Originally Posted by LaurV

Ok, that makes sense! (being supportive).

Please don't do this to my posts! Now there are two of you, and I don't know who to blame!
(now I know why Xyzzy gave the knife to Batalov too! )

[Batalov]

Quote:

Originally Posted by thorken

M86243 In 3 minutes 7 seconds on s4 mini gt i9195
M216091 in 23min 7 sec in s4 mini gt-i9195

Quote:

Originally Posted by GP2

Here is a Mersenne prime test. I didn't write it. It uses the GMP library.

It prints a 64-bit hexadecimal residue: "0" for a Mersenne prime, non-zero otherwise.

I compiled on Linux and ran on a single Skylake core on AWS.

For 86243 it takes 11 seconds; for 216091 it takes 1 minute 38.5 seconds.

Great job, Gord!

[axn]

3 min 7 sec / 11 sec = 17x
23min 7 sec / 1 min 38.5 sec = 14x

OP's code has better scaling than GMP-based one !

[Mysticial]

Quote:

Originally Posted by axn

3 min 7 sec / 11 sec = 17x
23min 7 sec / 1 min 38.5 sec = 14x

OP's code has better scaling than GMP-based one !

Granted, GMP isn’t a very high bar to beat. Their refusal to use floating point means they don’t use any fast algorithms until much larger sizes.

[science_man_88]

Quote:

Originally Posted by axn

3 min 7 sec / 11 sec = 17x
23min 7 sec / 1 min 38.5 sec = 14x

OP's code has better scaling than GMP-based one !

by a factor of roughly 1/2< ratio of n's > if my math is correct, but it in theory takes until exponents of 2.9 to 3 million to surpass it.

[kriesel]

Fixed overhead can give lower order empirical timing scaling from low p measurements and make an implementation look like it's using a better algorithm than it is.
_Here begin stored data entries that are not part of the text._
crystal & system & theory & remark & result \\
\hline
Si(100)-(2×1) surface with one NH$_{2}$ and one H per dimer and all NH$_{2}$ groups aligned on one side of the row & reaction aniline → NHPh* + H* (by N-H scission, opening one of the surface's Si-Si bonds), surface cell area 1.18 nm², p = 10 Pa & transition-state theory on r2SCAN+rVV10 & this method missed its lab check on sticking probabilities; the saddle covers only part of the step & Arrhenius activation energy of the reaction from the adsorbed state (250 °C) 1.19 eV; log10 of the prefactor of the reaction from the adsorbed state in s⁻¹ (250 °C) 11.2; log10 of the rate constant of the reaction from the adsorbed state in s⁻¹ (250 °C) -0.3; log10 of the reverse rate constant in s⁻¹ (250 °C) -0.6; log10 of the forward rate per site in s⁻¹, ignoring the reverse reaction (250 °C) -7.6 \\
amorphous Si3N4 with 4.3 NH2 and 4.3 NH per nm² & reaction N-H* + MoCl5 → N-MoCl4* + HCl at a full inhibitor layer of trichloro(propyl)silane (bound by Si(nPr)Cl3 + H* → SiC3H7Cl2* + HCl; 2.6 per nm²), 1.16 nm² cell, gas at 10 Pa & transition-state theory on rev-vdW-DF2//r2SCAN+rVV10 & not checked against measurements; from a constrained structure, not a true saddle; its edge-sharing tetrahedra may be unusually reactive; one patch of a glass that a learned potential made; the slab has a lower form; with estimated vibrations & Arrhenius activation energy of the reaction from the adsorbed state (400 °C) 1.86 eV; log10 of the rate constant of the reaction from the adsorbed state in s⁻¹ (400 °C) -3.2; log10 of the reverse rate constant in s⁻¹ (400 °C) 12.1; log10 of the reaction probability per collision (400 °C) -15.9 \\
amorphous SiO2 with 4.1 OH per nm² & reaction O-H* + Hf(MeCp)2Me(OMe) → O-Hf(MeCp)2(OMe)* + CH4 (Hf(MeCp)2Me(OMe) = methoxo(methyl)bis(methylcyclopentadienyl)hafnium) at a full inhibitor layer of bis(dimethylamino)dimethylsilane (bound by SiMe2(NMe2)2 + H* → SiC4H12N* + C2H7N; 2.1 per nm²), 1.45 nm² cell, gas at 10 Pa & transition-state theory on optB88-vdW//r2SCAN+rVV10 & not checked against measurements; one patch of a glass that a learned potential made; the slab has a lower form; with estimated vibrations & Arrhenius activation energy of the reaction from the adsorbed state (250 °C) 1.51 eV; log10 of the rate constant of the reaction from the adsorbed state in s⁻¹ (250 °C) -1.8; log10 of the reverse rate constant in s⁻¹ (250 °C) 7.1; log10 of the reaction probability per collision (250 °C) -9.3 \\
amorphous MoO$_{3}$ surface bearing 4.1 OH groups per square nanometer, a model of the native oxide on Mo metal & reaction O-H* + Si(nPr)(OMe)3 → O-Si(nPr)(OMe)2* + MeOH (Si(nPr)(OMe)3 = trimethoxy(propyl)silane), surface cell area 1.46 nm², p = 10 Pa & transition-state theory on HSE06-D3(BJ)//r2SCAN+rVV10 & r2SCAN+rVV10 missed its lab check on sticking probabilities; a lower path may exist; one patch of a glass that a learned potential made & Arrhenius activation energy of the reaction from the adsorbed state (250 °C) 0.98 eV; log10 of the rate constant of the reaction from the adsorbed state in s⁻¹ (250 °C) 2.4; log10 of the reverse rate constant in s⁻¹ (250 °C) 2.4; log10 of the reaction probability per collision (250 °C) -7.6 \\
clean (110) surface of molybdenum & reaction C6H6N* + H2 → aniline + H* at a full inhibitor layer of aniline (bound by aniline → C6H6N* + ½ H2; 2.6 per nm²), surface cell area 1.54 nm², p = 10 Pa & transition-state theory on r2SCAN+rVV10 & this method missed its lab check on layers' densities and losses; a higher saddle may lie on the way & Arrhenius activation energy of the reaction from the adsorbed state (250 °C) 1.12 eV; log10 of the prefactor of the reaction from the adsorbed state in s⁻¹ (250 °C) 9.6; log10 of the rate constant of the reaction from the adsorbed state in s⁻¹ (250 °C) -1.2; log10 of the reverse rate constant in s⁻¹ (250 °C) 1.4; log10 of the reaction probability per collision (250 °C) -21.4 \\
amorphous HfO$_{2}$ with 6.7 OH/nm² & reaction O-H* + HfCp(NMe2)3 → O-Hf(C5H5)(NMe2)2* + HNMe2 (HfCp(NMe2)3 = (cyclopentadienyl)tris(dimethylamido)hafnium) at a full inhibitor layer of ethanol (bound by EtOH + OH* → C2H5O* + H2O; 5.9 per nm²), less one molecule per cell,, surface cell area 1.19 nm², p = 10 Pa & transition-state theory on rev-vdW-DF2//r2SCAN+rVV10 & not checked against measurements; one patch of a glass that a learned potential made; with estimated vibrations & Arrhenius activation energy of the reaction from the adsorbed state (250 °C) 2.27 eV; log10 of the rate constant of the reaction from the adsorbed state in s⁻¹ (250 °C) -13.8; log10 of the reaction probability per collision (250 °C) -28.8 \\
clean (0001) surface of ruthenium & reaction Ru(EtCp)(dmpd) → C14H19Ru* + H* (by C-H scission; Ru(EtCp)(dmpd) = (2,4-dimethylpentadienyl)(ethylcyclopentadienyl)ruthenium) at a full inhibitor layer of aniline (bound by aniline → C6H6N* + ½ H2; 1.9 per nm²), surface cell area 1.57 nm², p = 10 Pa & transition-state theory on rev-vdW-DF2//r2SCAN+rVV10 & not checked against measurements; with estimated vibrations & Arrhenius activation energy of the reaction from the adsorbed state (250 °C) 0.28 eV; log10 of the rate constant of the reaction from the adsorbed state in s⁻¹ (250 °C) 11.3; log10 of the reverse rate constant in s⁻¹ (250 °C) 7.1; log10 of the reaction probability per collision (250 °C) -0.3 \\
clean (110) surface of tungsten & reaction C5H7O2* + NH3 → Hacac + NH2* at a full inhibitor layer of acetylacetone (enol) (bound by Hacac → C5H7O2* + ½ H2; 2.7 per nm²), surface cell area 1.48 nm², p = 10 Pa & transition-state theory on rev-vdW-DF2//r2SCAN+rVV10 & r2SCAN+rVV10 missed its lab check on layers' densities and losses & Arrhenius activation energy of the reaction from the adsorbed state (250 °C) 0.75 eV; log10 of the rate constant of the reaction from the adsorbed state in s⁻¹ (250 °C) 5.6; log10 of the reverse rate constant in s⁻¹ (250 °C) 10.7; Arrhenius activation energy of desorption of the gaseous product (250 °C) 1.41 eV; log10 of the rate constant of desorption of the gaseous product in s⁻¹ (250 °C) 6.6; log10 of the reaction probability per collision (250 °C) -13.1 \\
amorphous WO$_{3}$ with 4.1 OH/nm² (model of the native oxide on W) & reaction O-H* + MoO2Cl2 → O-MoO2Cl* + HCl at a full inhibitor layer of bis(dimethylamino)dimethylsilane (bound by SiMe2(NMe2)2 + 2 H* → SiC4H13N* + C2H7N; 2.0 per nm²), less one molecule per cell,, surface cell area 1.46 nm², p = 10 Pa & transition-state theory on optB88-vdW//r2SCAN+rVV10 & not checked against measurements; from a constrained structure, not a true saddle; one patch of a glass that a learned potential made; with estimated vibrations & Arrhenius activation energy of the reaction from the adsorbed state (400 °C) 0.49 eV; log10 of the rate constant of the reaction from the adsorbed state in s⁻¹ (400 °C) 9.5; log10 of the reverse rate constant in s⁻¹ (400 °C) 10.1; log10 of the reaction probability per collision (400 °C) 0.0 \\
clean (111) surface of copper & reaction RuO4 → RuO4* (between the inhibitors) at a full inhibitor layer of aniline (bound by aniline → C6H6N* + ½ H2; 5.4 per nm²), less one molecule per cell,, surface cell area 1.48 nm², p = 10 Pa & transition-state theory on r2SCAN+rVV10 & not checked against measurements; from a constrained structure, not a true saddle; the adsorbed precursor is ionized, so this holds only at about one per cell; the top may be a constrained point on the way into the layer; with estimated vibrations & Arrhenius activation energy of the reaction from the adsorbed state (250 °C) 0.91 eV; log10 of the prefactor of the reaction from the adsorbed state in s⁻¹ (250 °C) 12.1; log10 of the rate constant of the reaction from the adsorbed state in s⁻¹ (250 °C) 3.3 \\
clean TiN(100) & reaction RuCp2 → C10H9Ru* + H* (by C-H scission, with the H going to the surface's N; RuCp2 = bis(cyclopentadienyl)ruthenium) at a full inhibitor layer of acetic acid (bound by AcOH → C2H3O2* + ½ H2; 5.6 per nm²), surface cell area 1.78 nm², p = 10 Pa & transition-state theory on optB88-vdW//r2SCAN+rVV10 & not checked against measurements; a higher saddle may lie on the way; with estimated vibrations & Arrhenius activation energy of the reaction from the adsorbed state (250 °C) 3.41 eV; log10 of the rate constant of the reaction from the adsorbed state in s⁻¹ (250 °C) -20.1; log10 of the forward rate per site in s⁻¹, ignoring the reverse reaction (250 °C) -27.3 \\
amorphous Al$_{2}$O$_{3}$ with 7.2 OH/nm² & reaction O-H* + Hf(NMe2)4 → O-Hf(NMe2)3* + HNMe2 (Hf(NMe2)4 = tetrakis(dimethylamido)hafnium) at a full inhibitor layer of bis(dimethylamino)dimethylsilane (bound by SiMe2(NMe2)2 + H* → SiC4H12N* + C2H7N; 1.8 per nm²), surface cell area 1.11 nm², p = 10 Pa & transition-state theory on r2SCAN+rVV10 & not checked against measurements; one patch of a glass that a learned potential made; the slab has a lower form; the top may be a constrained point on the way into the layer; with estimated vibrations & Arrhenius activation energy of the reaction from the adsorbed state (250 °C) 0.27 eV; log10 of the prefactor of the reaction from the adsorbed state in s⁻¹ (250 °C) 8.2; log10 of the rate constant of the reaction from the adsorbed state in s⁻¹ (250 °C) 5.6; log10 of the reverse rate constant in s⁻¹ (250 °C) 5.3; log10 of the reaction probability per collision (250 °C) -8.4 \\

With MACE-MPA-0 (machine-learned potential), we obtain for AgTa in Cmmm, orthorhombic a bulk modulus of 133 GPa.
Calculations on MoNbS2Se2 in P3m1, trigonal with PBE+D3(BJ) yield a density of 5.952 g/cm³, a mean distance to the nearest neighbour of 2.475 Å, a lattice constant a of 3.287 Å, a lattice constant c of 12.25 Å and a mean distance from the Nb site to its 6 nearest neighbours of 2.515 Å.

{"formula": "VCo3Ni3", "sg": "P63/m", "xc": "SevenNet-l3i5 (machine-learned potential)", "lowest optical phonon at the zone centre (negative if imaginary) [cm⁻¹]": 118.0}
{"formula": "TaPtCuZn", "sg": "F-43m", "xc": "PBEsol", "lowest optical phonon at the zone centre (negative if imaginary) [cm⁻¹]": 117.1}
{"formula": "Y2CuGa", "sg": "Fm-3m", "xc": "PBEsol", "lowest optical phonon at the zone centre (negative if imaginary) [cm⁻¹]": 71.74}
{"formula": "Ti4GeC2Bi", "sg": "P-6m2", "xc": "PBEsol", "lowest optical phonon at the zone centre (negative if imaginary) [cm⁻¹]": 61.90}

a parallel bilayer of WSe2 in AbA BcB stacking, at -1% biaxial strain, sites lettered from the bottom, anions in capitals / HSE06-D3(BJ) on r2SCAN+rVV10 geometries (remark: not checked against measurements) / dipole potential step (upper vacuum relative to lower vacuum) -40.5 mV
SiO2 on Si0.75Ge0.25(001) strained to Si, Si dangling bond (backed by two Si and one Ge, a centre of the Pb family) near the interface, 0.9 Å into the Si0.75Ge0.25 from interface 1, total charge +1, reaction: Si-H + H on an anion → bare Si + H2 / HSE06 + transition-state theory with a kT/h prefactor (remark: one path at one site in one model; an end point may not be fully relaxed; this method missed its lab check) / log10(k_reverse [s⁻¹]) at 125 °C, incl. ZPE 10.9 / log10(k_reverse [s⁻¹]) at 400 °C, incl. ZPE 12.0
gaseous TaF4(NH2), name: amidotetrafluorotantalum / ωB97X-D3(BJ) / zero-point energy correction 0.949 eV / lowest vibrational frequency in the harmonic approximation 123 cm-1 / ω_max (harmonic) 3702 cm-1
an extra Ca atom in amorphous silicon oxycarbide with 9% C and no H, charge 0, mean over cells' lowest sites / DD-PBE0 on r2SCAN geometries (remark: not checked against measurements; the glass is a bond-switching model) / solution energy relative to a free Ca atom -3.14 eV
amorphous In-Ga-Zn oxide (In:Ga:Zn = 4:1:1), O atom (bonded to 2 In and 1 Ga; 3.14 Å from the defect) at interstitial H (charge +1; as a hydroxyl; nearest metals In at 2.4 Å, In at 2.8 Å, In at 2.8 Å, In at 2.9 Å and Ga at 3.0 Å) / HSE06 on r2SCAN geometries (remark: such values missed their lab check; a learned potential made the glass) / NQCC C_Q for ¹⁷O 5.49 MHz
gas-phase reaction SiMe3(NHiPr) → SiMe3(NH2) + propene / CCSD(T)//PBE0-D3(BJ) (remark: not checked against measurements) / reaction enthalpy at 298 K 64.4 kJ/mol
amorphous InGaZnO4 of low density (5.24 g/cm³), In atom (bonded to 5 O; to 4 O without the defect; 2.88 Å from the defect) at interstitial H (charge -1; as a hydroxyl; nearest metals Ga at 2.6 Å, In at 2.7 Å, In at 2.7 Å, In at 2.9 Å and Zn at 3.0 Å) / r2SCAN (remark: such values missed their lab check, which had only other elements; a learned potential made the glass; metals trap two of the electrons, and in HSE06 such forms are almost never as stable as charge +1; includes a lasting rearrangement of the glass; the sign means little, as η is near 1) / quadrupole coupling constant C_Q of ¹¹⁵In 243 MHz / EFG asymmetry parameter η 0.99
decomposition of chemisorbed or physisorbed CH2NC(CH3)NC to surface-bound CHNC(CH3)NC and H on Co/Si-terminated CoSi(100) / r2SCAN+rVV10//rev-vdW-DF2 (remark: the same calculation in rev-vdW-DF2 missed its lab check; the slab's lower magnetic state isn't used) / activation energy from the adsorbed reactant 0.82 eV
the second transition state in the aqueous cleavage of the Si-N bond of Si(OH)2-NH in the ring Si(OH)2NH(SiH2NH)2 (a cluster model of silicon nitride) by F⁻, 3 further explicit waters, etchant at 1 mol/L, associative path; at this point: H transfer / ωB97M-V/SMD//B3LYP-D4 / WBI(Si–N_leaving) 0.48 / net atomic charge of the silicon centre from intrinsic atomic orbitals 1.83 e / IAO charge on the leaving N -1.07 e
Ti-site-substituted CaTiO3 in the perovskite structure (1 Sn per 8 f.u.), stress-free, space group P1, pseudocubic axes a ≤ b ≤ c, single domain at 0 K and fixed strain / r2SCAN+rVV10 with PBEsol's Born charges and ε∞ (remark: this method missed its lab check; functionals disagree on how polar it is; the cell is polar, so this may be a frozen ferroelectric's response; r2SCAN+rVV10 overestimates undoped CaTiO3's permittivity) / Tr(ε_static)/3 195 / static dielectric constant along a 212 / ε_b(0) 205 / c-axis static κ 167
CaSi2 (R-3m), jump of one host Si atom into a neighboring Si vacancy, 2.43 Å jump with fractional vector -0.33, 0.33, -0.03, from the 6c Si site whose nearest neighbor is Si at 2.43 Å to an equivalent one / PBEsol + a wind-force scattering model (remark: the same calculation in r2SCAN missed its lab check; the scattering model may not suit this case; may be far off, as the crystal has few carriers) / wind effective valence times resistivity, K, with the current parallel to the atomic jump (negative sign for a wind force along the electron flow) -251 μΩ-cm
Cl substituting for Al at the Σ5 (310)[001] symmetric tilt grain boundary in CsCl-type RuAl, 1.18 solute atoms per nm² / LAK + Landauer transport (remark: the same calculation in r2SCAN missed its lab check on pure metals' clean boundaries) / additional specific resistance due to the solute 0.050 fΩ m² / ASR (area-specific resistance) 2.61 fΩ m² / mean reflection coefficient for electrons 77.3 % / Landauer G/A 0.2962 ×10¹⁵ S/m²
amorphous In-Ga-Zn oxide (In:Ga:Zn = 1:1:2), In atom (bonded to 6 O; to 5 O without the defect; 2.55 Å from the defect) at interstitial H (charge -1; as a hydroxyl; nearest metals Zn at 2.3 Å, Zn at 2.4 Å, In at 2.5 Å, Zn at 2.8 Å and Zn at 3.1 Å) / r2SCAN (remark: not checked against measurements; a learned potential made the glass; metals trap two of the electrons, and in HSE06 such forms are almost never as stable as charge +1; without the cell's charged background, about 0.2 eV higher per unit of positive charge; with the core hole its sign may differ) / initial-state contribution to the In 1s binding energy shift from the average over In atoms in the defect-free film -0.43 eV / defect-induced initial-state shift in the In 1s binding energy of the same atom -0.57 eV
individual carbon atom on a bare (0001)-oriented alpha-Al2O3 substrate / transition-state theory on PBEsol (remark: the same calculation in r2SCAN+rVV10 missed its lab check on barriers; the prefactor is assumed, and may be tenfold off) / hopping rate per path in the easiest direction at 25 °C 7.9e-07 s⁻¹ / hopping rate per path in the easiest direction at 100 °C 0.0062 s⁻¹ / hopping rate per path in the easiest direction at 250 °C 180 s⁻¹ / hopping rate per path in the easiest direction at 400 °C 60000 s⁻¹
monoclinic gallium(III) oxide, In_Ga-H_i pair, charge +1, at a 6-fold site of Ga, C1 symmetry, local vibrational mode: the 2nd highest of 3, a bend or wag of H across its bond to O / PBEsol at r2SCAN's lattice / harmonic wavenumber for a supercell of 80 lattice sites with single-k-point sampling 1247 cm-1
hydroxylated monoclinic ZrO2(-111) with 4.5×10¹⁴ cm⁻² bridging OH groups, reaction O-H* + SiH2(NEt2)2 → O-SiH2(NEt2)* + HNEt2 (first ligand exchange), 1.33 nm² cell / rev-vdW-DF2//r2SCAN+rVV10 (remark: r2SCAN+rVV10 missed its lab check on barriers; a higher saddle may lie on the way; the by-product is still bonded) / E_a,rev (from adsorbed products) 0.03 eV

In other words, the order bends upward to higher power of p at higher exponent, as setup overhead gets diluted by longer runtimes for higher exponent. This can be seen in runtime scaling measurements and plots I made for cllucas, CUDALucas and gpuowl. The more setup overhead, the lower the apparent order at low p. OpenCL's compile on the fly guaranteed around 2 seconds of setup overhead at each fft length. CUDALucas scaling: https://www.mersenneforum.org/showpo...3&postcount=2; gpuowl V5 scaling: https://www.mersenneforum.org/showpo...&postcount=10; prime95 scaling: https://www.mersenneforum.org/showpo...78&postcount=2 The per-iteration time scaling of gpulucas, cllucas, CUDALucas, and gpuowl v1.9 are compared at https://www.mersenneforum.org/showpo...76&postcount=8

I'd expect grammar-school multiplication based primality testing to scale as ~p³. With sufficient overhead, it may scale as p^2.43 at the low end, as in my ancient inefficient primitive algorithm code from the late 80s and early 90s does at low p. (There, inefficient TF is part of the run time, as is printout of every iteration's res64 and very frequent state saves for resumption as insurance against the vagaries of MS-DOS and no UPS.) Thorken's timings indicate scaling of p^2.42, very close to that. It could be grammar school, or something better.